## The task
Use the source text on the equivalence oracle and epsilon policy to answer these questions.
(a) What absolute tolerance is the suggested default for PageRank?
(b) Which file is listed for loader fuzzing?
(c) What scoring formula does the Opportunity Matrix use?

## Source text
-------------------------

4) Equivalence Oracle (C) — updated for epsilon (user request)

4A) Input definition

For “same inputs”, we mean:

  • same parsed issue set (same JSONL contents after parsing/validation)
  • same analysis configuration (dynamic ConfigForSize given node/edge count, unless forced)
  • same seed for approximate algorithms (approx betweenness uses a seed)
  • same “now” when time-based fields are included (triage staleness, etc.)

4B) Output definition

We treat outputs in two classes:

(1) Structural outputs must be exact

  • IDs present and counts
  • membership of sets (actionable set, blockers, quick wins, etc.)
  • cycle presence and cycle members (when cycles computed)
  • JSON schema and field names
  • deterministic tie-breaking rules (ID) when not governed by near-ties

(2) Float outputs are equal within epsilon

  • centralities and composite scores can differ slightly (parallel reduction, iteration order)
  • we accept differences within epsilon (abs and/or relative)

4C) Practical epsilon policy

Use both absolute and relative tolerance:

  • absEps: correct near zero
  • relEps: correct at large magnitudes

Suggested defaults (align with existing golden tests + new epsilon test):

  • PageRank: abs 1e-5
  • Eigenvector/HITS/CriticalPath: abs 1e-6
  • Betweenness:
    • exact: abs 1e-6
    • approximate: abs 1e-6 + rel 1e-12 (or compare top-k rank stability)

4D) Ordering under epsilon (lists sorted by score)

If two scores differ by less than epsilon, ordering swaps are treated as equivalent as long as:

  • the set of items is identical, and
  • swapped items were within epsilon of each other.

This preserves correctness while preventing flaky tests when floats drift in low bits.

4E) Existing guardrails in this repo (use, don’t reinvent)

  • Golden numeric expectations: pkg/analysis/golden_test.go
  • Metamorphic/invariance: pkg/analysis/invariance_test.go
  • Loader fuzzing: pkg/loader/fuzz_test.go
  • Robot contract + perf checks: tests/e2e/*
  • Epsilon stability for approximate betweenness: pkg/analysis/betweenness_approx_test.go (TestApproxBetweenness_DeterministicWithinEpsilon)

5) Opportunity Matrix (E) — ranked candidates

Scoring: (Impact × Confidence) / Effort, where Impact is primarily p95+/throughput and peak RSS on large graphs.

-------------------------

## Provided records
N 4.476 -5.993 9.797
N 0.977 -4.447 9.814
N -2.53 -6.006 9.892
Sm 1.28 -9.16 11.335
Sm -4.718 -5.672 11.344
Sm -1.286 -11.685 11.388
O -3.454 -3.485 11.381

O in place of one W atom (Ba8N32O9Sm16W7, charge +1, atomic moments summing to 0.6 μB), loosely relaxed in r2SCAN:
72
Lattice="-6.9635 -6.9635 0 6.9635 -6.9635 0 0 0 11.3962" pbc="T T T"
Sm 1.255 -9.18 0.035
Sm -2.152 -8.227 0.042
O -0.011 -6.909 0.025
Sm 2.205 -5.666 0.043
Sm -1.257 -4.746 0.031
O -3.459 -3.487 -0.001
O 3.4 -3.525 -0.001
N 0.796 -11.301 1.17
N -0.898 -9.571 1.334
N -4.356 -7.9 1.505
N -0.931 -2.625 1.493
N 4.441 -5.944 1.637
N 2.393 -8.018 1.817
N -2.347 -5.91 1.801
N 1.102 -4.619 1.854
O -0.029 -10.463 2.051
Ba 0.028 -13.81 2.735
Ba 3.411 -10.455 2.817
Ba -3.366 -10.415 2.837
W -3.472 -6.931 2.849
Ba -0.012 -7.092 2.898
W 3.506 -6.977 2.891
W 0.035 -3.492 2.858
N 4.655 -8.001 3.899
N -4.566 -5.886 3.924
N 1.048 -2.353 3.913
N -2.555 -7.923 4.163
N -0.949 -4.37 4.219
N 0.338 -10.041 4.342
N 2.656 -6.032 4.287
N -0.496 -10.926 4.355
O -0.045 -13.863 5.645
O 3.352 -10.322 5.624
Sm -1.264 -2.243 5.639
O -3.515 -10.383 5.692
Sm -4.774 -8.249 5.651
O -0.019 -7.004 5.679
Sm -2.14 -5.757 5.725
Sm 4.799 -5.799 5.744
Sm 1.297 -4.725 5.721
Sm 1.388 -11.783 5.793
Sm 2.222 -8.208 5.788
Sm -1.399 -9.131 5.867
N 4.35 -7.858 7.127
N -4.328 -6.052 7.204
N 0.902 -2.561 7.187
N -1.028 -11.407 7.264
N 0.991 -9.402 7.341
N 2.349 -5.913 7.485
N -1.084 -4.574 7.453
N -2.376 -8.015 7.566
W -0.001 -10.467 8.515
W -0.053 -3.481 8.541
Ba -0.017 -0.016 8.499
W -3.492 -6.988 8.601
W 3.454 -6.949 8.551
Ba -3.491 -3.491 8.554
Ba 3.444 -3.491 8.588
Ba -0.005 -6.96 8.656
N 1.05 -11.559 9.578
N -4.616 -8.022 9.631
N -1.117 -2.389 9.579
N 4.52 -5.953 9.677
N -0.969 -9.523 9.793
N 2.527 -7.958 9.818
N -2.609 -6.015 9.939
N 0.898 -4.371 9.905
Sm -4.759 -5.666 11.344
Sm -1.285 -11.657 11.351
Sm 4.773 -8.234 11.376
Sm 1.262 -2.202 11.394
O -0.029 -0.115 11.366

O in place of one W atom (Ba8N32O9Sm16W7, charge -1, atomic moments summing to 0.7 μB), loosely relaxed in r2SCAN:
72
Lattice="-6.9635 -6.9635 0 6.9635 -6.9635 0 0 0 11.3962" pbc="T T T"
Sm 1.239 -9.216 0.012
Sm -2.214 -8.28 0.019
Sm 4.738 -8.22 0.002
O 0.005 -6.893 0.004
Sm -4.815 -5.699 0.009
Sm -1.267 -4.744 0.002
O -3.428 -3.468 0.006

Relaxed point defects in CuAl2LiTe4 (I-4)

Each is one defect in a periodic cell, named by the atoms that it adds and removes. Nearby atoms may have rearranged, and its site needn't be the most stable one. Unless it was free, the lattice is the bulk crystal's, which may come from another functional.

Ni in place of one Cu atom (Al12Cu5Li6NiTe24, charge +1, atomic moments summing to 1.7 μB), relaxed in r2SCAN+rVV10:
48
Lattice="3.065 -9.1949 -5.9869 3.065 9.1949 -5.9869 9.1949 -3.065 5.9869" pbc="T T T"
Ni 6.128 0 -11.853
Li 6.137 -3.049 -9.012
Al 9.212 -0.033 -8.96
Te 4.549 -4.566 -7.459
Te 4.562 1.527 -7.457
Te 7.687 -1.522 -7.449
Al 6.194 -6.051 -6.052
Cu 9.186 -3.063 -6.001
Cu 3.066 -3.047 -5.983
Al 6.117 0.003 -5.98
Cu 3.068 3.052 -5.992
Al 12.246 0.017 -5.944
Al 6.134 6.113 -5.949
Te 4.689 -7.669 -4.574
Te 13.701 -4.581 -4.575
Te 7.659 -4.526 -4.516
Te 4.596 -1.57 -4.519
Te 10.717 -1.579 -4.537
Te 7.653 1.578 -4.543
Te 4.595 4.537 -4.53
Li 3.056 -6.133 -3.019
Li 9.196 -6.12 -3.004
Al 6.123 -3.049 -2.991
Al 12.234 -3.03 -2.978
Li 3.058 0.008 -2.98
Li 9.167 -0.01 -3.006
Al 6.132 3.053 -3.011
Al 12.21 3.061 -2.998
Li 9.205 6.105 -2.976
Te 7.627 -7.668 -1.471
Te 4.627 -4.582 -1.474
Te 10.777 -4.589 -1.471
Te 7.609 -1.543 -1.456
Te 4.657 1.541 -1.464
Te 10.766 1.505 -1.473
Te 7.597 4.575 -1.461
Te 10.812 -10.727 -1.426
Te 1.444 -1.527 -1.43
Al 9.135 2.982 -0.054
Cu 6.122 -6.128 -0.014
Al 9.199 -3.059 -0.016
Cu 6.127 -0.007 0.003
Te 7.668 -4.636 1.434
Te 10.731 -1.498 1.449
Te 10.722 -7.584 1.467
Te 4.603 -1.493 1.469
Te 7.656 1.457 1.484
Al 9.242 0 2.986

Ni in place of one Cu atom (Al12Cu5Li6NiTe24, charge +3, atomic moments summing to 1.7 μB), relaxed in r2SCAN+rVV10:
48
Lattice="3.065 -9.1949 -5.9869 3.065 9.1949 -5.9869 9.1949 -3.065 5.9869" pbc="T T T"
Li 6.152 -3.06 -9.015
Al 9.184 -0.038 -8.956
Te 4.566 -4.56 -7.46
Te 4.573 1.554 -7.451
Te 7.674 -1.538 -7.445
Al 6.119 -6.127 -6
Cu 9.161 -3.089 -6.004
Al 6.117 0.005 -5.946
Al 12.176 0.076 -5.922
Al 6.202 6.061 -5.901
Te 4.561 -7.773 -4.563
Te 13.825 -4.482 -4.559
Te 10.701 -1.6 -4.553
Te 7.627 -4.548 -4.531
Te 4.584 -1.589 -4.523
Te 7.663 1.603 -4.541
Te 4.604 4.506 -4.529
Li 3.046 -6.123 -3.025
Li 9.2 -6.13 -3.021
Al 6.12 -3.054 -2.969
Al 12.255 -3.014 -2.975
Li 3.054 -0.009 -2.964
Li 9.176 -0.008 -3.008
Al 6.136 3.049 -2.965
Al 12.228 3.063 -2.976
Li 9.227 6.115 -2.959
Te 7.592 -7.638 -1.505
Te 4.637 -4.612 -1.489
Te 10.776 -4.593 -1.499
Te 7.625 -1.529 -1.463
Te 4.637 1.523 -1.458
Te 10.763 1.513 -1.473
Te 7.621 4.597 -1.462
Te 10.732 -10.622 -1.407
Te 1.531 -1.62 -1.392
Cu 6.119 -6.13 -0.019
Cu 12.255 -6.111 -0.015
Al 9.201 -3.067 0.012
Cu 6.129 -0.012 -0.001
Cu 12.253 -0.013 -0.009
Al 9.204 3.062 -0.007
Te 10.715 -7.559 1.447
Te 7.664 -4.659 1.436
Te 7.688 1.467 1.448
Te 4.625 -1.48 1.481
Te 10.739 -1.485 1.457
Al 9.238 0.02 2.998
Ni 9.182 -3.062 5.846

Ni in place of one Cu atom (Al12Cu5Li6NiTe24, atomic moments summing to 0.9 μB), relaxed in r2SCAN+rVV10:
48
Lattice="3.065 -9.1949 -5.9869 3.065 9.1949 -5.9869 9.1949 -3.065 5.9869" pbc="T T T"
Ni 6.133 -0.006 -11.961
Li 6.127 -3.04 -9.028
Te 4.563 -4.578 -7.456
Te 7.698 -1.511 -7.469
Te 4.544 1.522 -7.463
Al 6.151 -6.101 -6.009
Cu 3.068 -3.055 -5.981
Cu 9.195 -3.049 -6.007
Al 6.119 0.003 -6.002
Al 6.151 6.1 -5.981
Te 4.626 -7.703 -4.581
Te 13.752 -4.538 -4.58
Te 7.66 -4.528 -4.536
Te 4.606 -1.568 -4.523
Te 10.723 -1.562 -4.538
Te 7.647 1.577 -4.544
Te 4.607 4.536 -4.534
Al 6.13 -9.191 -3.017
Li 3.062 -6.145 -3.03
Li 9.191 -6.12 -3.005
Al 6.129 -3.062 -2.996
Al 12.246 -3.059 -3.015
Li 3.048 -0.01 -2.967
Li 9.171 -0.006 -3.002
Al 6.127 3.052 -3.002
Al 12.253 3.066 -2.966
Li 9.219 6.127 -2.953
Te 7.604 -7.657 -1.477
Te 4.646 -4.603 -1.478
Te 10.774 -4.585 -1.467
Te 7.609 -1.55 -1.451
Te 4.65 1.54 -1.457
Te 10.758 1.522 -1.462
Te 7.604 4.571 -1.46
Te 10.787 -10.696 -1.399
Te 1.483 -1.559 -1.406
Al 9.175 -9.16 0.006
Cu 6.134 -6.122 0.004
Al 9.198 -3.068 0
Cu 6.12 -0.014 0.014
Cu 12.253 -0.015 0.002
Al 9.169 3.033 -0.006
Te 10.71 -7.592 1.466
Te 7.678 -4.641 1.467
Te 4.597 -1.509 1.476
Te 10.713 -1.493 1.474
Te 7.661 1.467 1.475
Al 9.202 0.001 3.017

Ni in place of one Cu atom (Al12Cu5Li6NiTe24, charge +2, atomic moments summing to 2.4 μB), loosely relaxed in r2SCAN+rVV10:
48
Lattice="3.065 -9.1949 -5.9869 3.065 9.1949 -5.9869 9.1949 -3.065 5.9869" pbc="T T T"
Li 6.154 -3.058 -9.005
Al 9.186 -0.039 -8.961
Te 4.558 -4.566 -7.456
Te 7.683 -1.532 -7.433
Te 4.566 1.544 -7.447
Al 6.118 -6.128 -6.011
Cu 9.168 -3.091 -5.991
Al 6.116 0.006 -5.957
Al 12.175 0.072 -5.931
Al 6.2 6.064 -5.916
Te 4.566 -7.764 -4.555
Te 13.821 -4.495 -4.558
Te 7.624 -4.562 -4.523
Te 4.588 -1.582 -4.518
Te 10.707 -1.594 -4.541
Te 7.66 1.594 -4.537
Te 4.604 4.523 -4.523
Li 3.047 -6.126 -3.015
Li 9.201 -6.133 -3.014
Al 6.121 -3.055 -2.982
Al 12.259 -3.022 -2.982
Li 3.057 -0.004 -2.971
Li 9.176 -0.006 -3.011
Al 6.135 3.049 -2.982
Al 12.228 3.061 -2.991
Li 9.219 6.115 -2.963
Te 7.589 -7.644 -1.496
Te 4.643 -4.605 -1.486
Te 10.78 -4.59 -1.493
Te 7.619 -1.533 -1.464
Te 4.639 1.531 -1.458
Te 10.768 1.518 -1.474
Te 7.616 4.589 -1.461
Te 10.729 -10.617 -1.409
Te 1.528 -1.623 -1.399
Cu 6.122 -6.125 -0.009
Cu 12.253 -6.115 -0.003
Al 9.2 -3.065 -0.006
Cu 6.131 -0.006 0.001
Cu 12.256 -0.01 -0.002
Al 9.206 3.059 -0.023
Te 7.669 -4.645 1.443
Te 10.712 -7.579 1.456
Te 4.619 -1.483 1.48
Te 10.729 -1.49 1.458
Te 7.691 1.479 1.452
Al 9.236 0.021 2.986
Ni 9.183 -3.059 5.848

Ni in place of one Cu atom (Al32Cu15Li16NiTe64, charge -1), relaxed in r2SCAN+rVV10:
128
Lattice="0 -12.2599 -11.9737 -12.2599 0 -11.9737 12.2599 0 -11.9737" pbc="T T T"
Li 0.003 -9.215 -32.941
Te -1.586 -10.745 -31.397
Te -4.613 -10.675 -28.48
Te 1.521 -10.68 -28.482
Te -1.522 -7.705 -28.48
Li -3.069 -12.258 -26.942
Li 3.068 -12.257 -26.941
Al 0.002 -9.193 -26.948
Li -3.055 -6.117 -26.931
Te -7.623 -10.714 -25.405
Te -1.485 -10.713 -25.407
Te 4.651 -10.712 -25.407
Te -4.644 -7.671 -25.407
Te 1.482 -7.67 -25.405
Te -1.484 -4.567 -25.407
Cu 6.145 -12.255 -23.954
Al 3.068 -9.192 -23.954
Cu -0.004 -6.115 -23.956
Al -9.232 -9.227 -23.916
Al -3.065 -9.191 -23.946
Al -3.03 -3.031 -23.917
Te -10.795 -10.821 -22.536
Te -4.59 -10.772 -22.492
Te 1.545 -10.77 -22.491
Te 7.694 -10.774 -22.495
Te -7.679 -7.619 -22.495
Te -1.546 -7.61 -22.491
Te 4.589 -7.616 -22.492
Te -4.584 -4.637 -22.494
Te 1.546 -4.634 -22.496
Te -1.465 -1.439 -22.54
Al -3.067 -12.257 -20.955
Al -9.228 -12.228 -20.994
Li 6.142 -9.205 -20.963
Al -9.191 -6.137 -20.958
Al -3.072 -6.12 -20.958
Al 3.059 -6.121 -20.969
Li -0.008 -3.046 -20.97
Al -3.032 -0.033 -20.996
Li -6.138 -9.191 -20.95
Li -0.002 -9.19 -20.949
Li -6.128 -3.065 -20.949
Te -7.715 -10.741 -19.421
Te -1.58 -10.74 -19.418
Te 4.553 -10.737 -19.418
Te -10.685 -7.657 -19.426
Te 7.711 -7.65 -19.422
Te -4.55 -7.649 -19.419
Te 1.585 -7.645 -19.42
Te -7.712 -4.609 -19.418
Te -1.576 -4.603 -19.427
Te 4.55 -4.608 -19.422
Te -4.546 -1.518 -19.423
Te 1.584 -1.516 -19.425
Al -6.133 -12.25 -17.964
Cu -9.193 -9.193 -17.971
Cu -3.065 -9.193 -17.965
Cu 3.063 -9.196 -17.965
Cu 9.199 -9.198 -17.972
Al -12.25 -6.126 -17.961
Al -6.13 -6.128 -17.962
Al -0.009 -6.134 -17.962
Al 6.131 -6.128 -17.965
Cu -3.066 -3.065 -17.972
Cu 3.062 -3.06 -17.973
Al -6.125 -0.008 -17.964
Al 0 0 -17.976
Te -4.602 -10.684 -16.499
Te 1.515 -10.671 -16.502
Te -7.651 -7.707 -16.504
Te -1.522 -7.71 -16.503
Te 4.609 -7.705 -16.504
Te 1.521 -4.552 -16.508
Te -10.739 -4.546 -16.503
Te -4.61 -4.547 -16.506
Te 7.651 -4.549 -16.505
Te -7.659 -1.569 -16.496
Te -1.521 -1.578 -16.507
Te 4.611 -1.581 -16.506
Al -6.12 -9.186 -14.97
Al 6.122 -9.198 -14.962
Li -9.193 -6.123 -14.966
Li -3.068 -6.131 -14.969
Li 3.053 -6.139 -14.957
Al -6.139 -3.068 -14.97
Al -0.002 -3.065 -14.974
Al 6.136 -3.058 -14.963
Li -3.044 -12.249 -14.949
Al -0.035 -9.224 -14.934
Al -12.225 -3.032 -14.933
Te -1.432 -10.794 -13.384
Te -4.639 -7.674 -13.431
Te 1.484 -7.691 -13.433
Te -7.614 -4.585 -13.431
Te -1.481 -4.589 -13.432
Te 4.644 -4.587 -13.434
Te -10.823 -1.465 -13.383
Te -4.648 -1.545 -13.434
Te 1.487 -1.545 -13.434
Te 7.622 -1.544 -13.433
Al -3.029 -9.231 -12.014
Cu -6.127 -6.13 -11.987
Cu 0.006 -6.142 -11.981
Cu 6.13 -6.129 -11.976
Al -3.067 -3.066 -11.98
Al 3.067 -3.066 -11.972
Al -9.224 -3.028 -12.013
Cu -6.142 -0.002 -11.981
Cu 0.001 0.001 -11.981
Te -1.544 -7.624 -10.522
Te -4.588 -4.641 -10.516
Te 1.545 -4.644 -10.516
Te -7.691 -1.482 -10.52
Te -1.546 -1.486 -10.518
Te 4.59 -1.482 -10.52
Al -3.057 -6.136 -8.993
Li -6.14 -3.052 -8.987
Li -0.001 -3.066 -8.974
Al 3.067 0.001 -8.981
Te -1.583 -4.613 -7.444
Te -4.55 -1.52 -7.442
Te 1.582 -1.518 -7.444
Cu -3.058 -3.06 -5.988
Cu 3.067 -3.064 -5.989
Al 0.001 0.001 -5.975
Te -1.515 -1.582 -4.524
Li 3.04 -0.001 -2.976
Ni 0.004 -0.001 -0.008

-------------------------

## Task response
(a) 1e-5
(b) pkg/loader/fuzz_test.go
(c) (Impact × Confidence) / Effort